The typical test verifies the happy path with a representative input. This is necessary but not sufficient. The bugs that reach production are almost always in edge cases: empty collections, zero values, maximum values, None inputs, concurrent access, network timeouts. Each of these deserves its own test.

@pytest.mark.parametrize("items,expected", [
    ([],           Decimal("0.00")),     # empty cart
    ([("x", "0.01", 1)], Decimal("0.01")),  # minimum price
    ([("y", "999.99", 100)], Decimal("99999.00")),  # large order
])
def test_cart_total_edge_cases(items, expected):
    cart = ShoppingCart()
    for name, price, qty in items:
        cart.add_item(name, price=Decimal(price), qty=qty)
    assert cart.total() == expected

Parametrized tests (pytest's @pytest.mark.parametrize, JUnit 5's @ParameterizedTest) let you express many input/output pairs without duplicating the test body. This is far better than repeating nearly identical test functions for each case.

What coverage tells you and what it does not

Code coverage measures which lines (or branches) were executed during the test run. 80% line coverage means 20% of lines were never touched. Coverage has a ceiling effect: reaching 100% does not mean your tests are good — it means every line was executed at least once. A test that calls a function with a valid input, never checks the return value, and still "covers" the function is not a useful test.

Use coverage as a floor, not a goal. A coverage report that flags a large block of untested code is useful: go write tests for it. A project that treats 80% as a success criterion and stops there has learned the wrong lesson from the metric. The useful question is not "what percentage of lines did we execute?" but "do we have tests for the failure modes and edge cases that matter?"

Mutation testing is a more rigorous alternative: the tool automatically introduces small bugs into your code (flipping a > to >=, deleting a line) and checks whether your tests catch the change. A suite that misses most mutations is not doing its job regardless of coverage percentage.

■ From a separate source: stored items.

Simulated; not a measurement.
{"formula": "BiFeO3", "space_group": "R3c", "property": "the elastic constants, and the bulk, shear and Young's moduli", "method": {"name": "small strains, starting from the crystal as relaxed in PBEsol", "program": "our DFT code", "run_in": "PBEsol", "as_run": ["Our DFT code strained the relaxed crystal, in PBEsol."], "by_quantity": ["bulk modulus: PBEsol, Hill's mean"], "in_general": "The cell is strained slightly along each independent direction, its atoms are relaxed, and the elastic constants are read from the stresses, in the ground state's own method and magnetic order. The moduli are Hill's means for a dense polycrystal at 0 K. They say how a perfect crystal gives at first, and nothing of when it yields or breaks. Our DFT code, VASP or ABINIT gives the forces and stresses, and our own scripts fit the constants to them. Outside our DFT code they also relax the atoms, and they correct VASP's stress for its cutoff."}, "notes": ["Our DFT code strained the relaxed crystal, in PBEsol."], "caution": "Some of these results are doubtful; see the notes after them.", "structure": {"cell": {"a": 5.544, "c": 13.649}, "sites": [["Bi", "6a", 0, 0, 0], ["Fe", "6a", 0, 0, 0.2267], ["O", "18b", 0.1031, 0.3505, 0.2899]], "relaxed_in": "PBEsol", "starting_structure": "a measured one from the Crystallography Open Database"}, "values": {"bulk_modulus_in_GPa": 115, "shear_modulus_in_GPa": 37, "Young's_modulus_in_GPa": 99}, "notes_on_the_results": {"notes": ["Elastic constants in GPa (atoms relaxed under strains of about 1%, x along a and y in the plane of a and b): C₁₁ = 222, C₁₂ = 135, C₁₃ = 59.5, C₃₃ = 142, C₄₄ = 35.7, C₁₄ = 24.0.", "A polycrystal, by Hill's mean: bulk modulus 115 GPa, shear modulus 36.5 GPa, Young's modulus 99.1 GPa, Poisson's ratio 0.36. The crystal is so anisotropic that the mean is only a rough guide, since Reuss's and Voigt's bounds put the shear modulus between 28.0 and 45.1 GPa."]}, "run_times": {"this_calculation": ["Our DFT code, PBEsol relaxation in a fixed cell for the elastic constants, 5 runs (10 atoms, 432 k-points, spin-polarised): from 11 s (1 step) to 83 s (5 steps) on 16 vCPUs, summing to 4.7 min."]}}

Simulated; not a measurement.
{"formula": "CaHfZn", "space_group": "P4/nmm", "property": "electric field gradients and quadrupole couplings", "method": {"name": "r²SCAN", "program": "dft", "known_error": "In our tests on 74 crystals, 83 quadrupole couplings of various elements lay typically 10% from the measured ones, and within 25% four times in five, though small ones can be far off."}, "notes": ["The gradients are for atoms at rest. Vzz is the tensor's principal value of largest size. A coupling is the size of eQVzz/h, for the isotope's tabulated quadrupole moment Q (Stone, IAEA, INDC(NDS)-0833, 2021).", "Spin–orbit coupling is left out, which can move the gradients at and beside Hf. In our tests it moved some heavy elements' by next to nothing, and Bi's in Bi₂Se₃ by over half."], "caution": "Some of these results are doubtful; see the notes after them.", "values": {"sites": {"Ca": {"Vzz_1e21_V_per_m2": -2.11, "asymmetry": 0.0, "isotope": "43Ca", "quadrupole_coupling_size_MHz": 2.08, "highest_NQR_line_MHz": 0.446}, "Hf": {"Vzz_1e21_V_per_m2": 18.5, "asymmetry": 0.0, "isotope": "177Hf", "quadrupole_coupling_size_MHz": 1505, "highest_NQR_line_MHz": 322}, "Zn": {"Vzz_1e21_V_per_m2": -1.09, "asymmetry": 0.0, "Vzz_axis": "along c", "isotope": "67Zn", "quadrupole_coupling_size_MHz": 3.2, "highest_NQR_line_MHz": 0.961}}}, "structure": {"origin_choice": 2, "cell": {"a": 3.462, "c": 12.035}, "sites": [["Ca", "2c", 0.25, 0.25, 0.1342], ["Hf", "2c", 0.25, 0.25, 0.4213], ["Zn", "2c", 0.25, 0.25, 0.6986]], "relaxed_in": "r²SCAN", "starting_structure": "a calculated one from the Open Quantum Materials Database"}, "ground_state": {"method": "r²SCAN", "program": "dft", "energy_above_hull_meV_per_atom": 67, "magnetic_order": "none"}, "notes_on_the_results": {"notes": ["At Ca and Hf, a coarser mesh of k-points may change the gradient by up to a quarter, or by 0.04 × 10²¹ V/m² where it is small."]}, "run_times": {"this_property": ["r²SCAN single point with electric field gradients (6 atoms, 2,890 k-points): 16 s on 16 vCPUs (AMD EPYC).", "r²SCAN single point with electric field gradients (6 atoms, 1,296 k-points): 18 s on 4 vCPUs (AMD EPYC).", "Together these used 5.5 vCPU-minutes."]}}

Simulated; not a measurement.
{"formula": "Au4AlSn", "space_group": "C2/m", "property": "orbital make-up of the electronic states", "method": {"name": "r²SCAN, with Löwdin's projections of the states", "program": "our DFT code", "known_error": "In our tests on 61 crystals, our DFT code and VASP agreed within 0.05 eV on a centre and 1 point on a share nine times in ten, but another choice of orbitals often changes a share by 10 to 60% of itself, and typically moves a centre by 0.1 eV, or by 0.3 for an early metal's d and 0.7 for a metal's p."}, "notes": ["Our DFT code projects the states on free atoms' orbitals, made orthogonal by Löwdin's method, and our own script averages over energy, so counts and shares are approximate.", "A shell's centre is the mean energy of the middle 80% of its filled states, over all its element's atoms, and its marks are the means around their 10% and 90% points. Its count includes its share of the bonds, so a formally empty shell has one too.", "Energies are from the Fermi level, and states are counted down to −12 eV, or −17 for Al 3p, Sn 5s and Sn 5p. A shell may have gaps between its marks, so its centre is a mean and needn't be a level. Weight in a distant band can pull a mark far out, and the centre too.", "Densities of states are of both spins, and are converged to about 5%, except beside narrow peaks and in dips. Those at the Fermi level are averaged over about 0.1 eV, so beside a steep edge they take in its tail.", "The rest of the states lies in shells that aren't named, such as most elements' outer s, or in no orbital, as between the atoms. Most metals' empty p shells aren't projected on, so their neighbours' counts and shares take in part of that weight.", "These states are calculated without spin–orbit coupling, which would split Au 5d and Sn 5p."], "values": {"filled_shells": {"Au 5d": {"electrons_per_atom": 9.7, "centre_eV": -4.91, "lower_mark_eV": -6.5, "upper_mark_eV": -3.2}, "Al 3p": {"electrons_per_atom": 2.3, "centre_eV": -4.32, "lower_mark_eV": -7.7, "upper_mark_eV": -0.8}, "Sn 5s": {"electrons_per_atom": 1.7, "centre_eV": -7.09, "lower_mark_eV": -10.4, "upper_mark_eV": -1.3}, "Sn 5p": {"electrons_per_atom": 2.7, "centre_eV": -4.2, "lower_mark_eV": -7.8, "upper_mark_eV": -0.7}}, "states_at_the_fermi_level_per_eV_per_atom": 0.27, "mean_states_per_eV_per_atom_in_ranges_from_the_fermi_level": {"−1.5 to 0 eV": 0.32, "−0.3 to 0 eV": 0.28, "0 to 0.3 eV": 0.26, "0 to 1.5 eV": 0.27}, "shares_at_the_fermi_level_percent": {"Sn 5p": 23, "Au 5d": 17, "Al 3p": 16, "Sn 5s": 5, "the rest": 38}, "states_at_the_fermi_level_per_eV_per_atom_of_its_element": {"Au 5d": 0.069, "Al 3p": 0.27, "Sn 5s": 0.089, "Sn 5p": 0.38}}, "structure": {"cell": {"a": 5.246, "b": 5.054, "c": 8.367, "beta": 92.38}, "sites": [["Au", "4i", 0.0289, 0, 0.6804], ["Au", "4i", 0.4485, 0, 0.1556], ["Al", "2a", 0, 0, 0], ["Sn", "2d", 0, 0.5, 0.5]], "relaxed_in": "r²SCAN", "starting_structure": "a calculated one from the Alexandria database"}, "ground_state": {"method": "r²SCAN", "program": "our DFT code", "energy_above_hull_meV_per_atom": 69, "magnetic_order": "none"}, "notes_on_the_results": {"notes": ["Within 1.5 eV of the Fermi level the density of states, per eV and atom and averaged over about 0.1 eV, is highest (0.37) at the lower end of that range. Within 1.5 eV of the Fermi level it is lowest (0.24) at +0.90 eV."]}, "run_times": {"this_property": ["Our DFT code, r²SCAN single point with density of states (6 atoms, 500 k-points, 2,592-point k-mesh for the density of states): 23 s on 16 vCPUs (AMD EPYC)."]}}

Test speed and organization

Tests that run slowly do not get run. The goal is a suite that completes in seconds for local development, so developers run it constantly rather than at commit time only. The main strategies:

Keep unit tests (in-memory, no I/O) separate from integration tests (database, network). Run unit tests locally on every save; run integration tests in CI.
Do not hit the real database in unit tests. A fake repository or an in-memory SQLite database is faster by two orders of magnitude than a real PostgreSQL instance over a network socket.
Avoid time.sleep in tests. If you need to test time-dependent behavior, inject the clock as a dependency and control it in the test.

# Inject the clock so tests can control "now"
from datetime import datetime

class TokenService:
    def __init__(self, clock=None):
        self._clock = clock or datetime.utcnow

    def is_expired(self, token):
        return self._clock() > token.expires_at

# In the test
def test_expired_token_rejected():
    future = datetime(2030, 1, 1)
    service = TokenService(clock=lambda: future)
    token = Token(expires_at=datetime(2025, 1, 1))
    assert service.is_expired(token)

A test suite that is fast, focused on behavior, and minimal in its use of mocks stays useful as the codebase grows. One that is slow, coupled to implementation details, and littered with assertions on internal state becomes a burden within months — and gets turned off rather than fixed.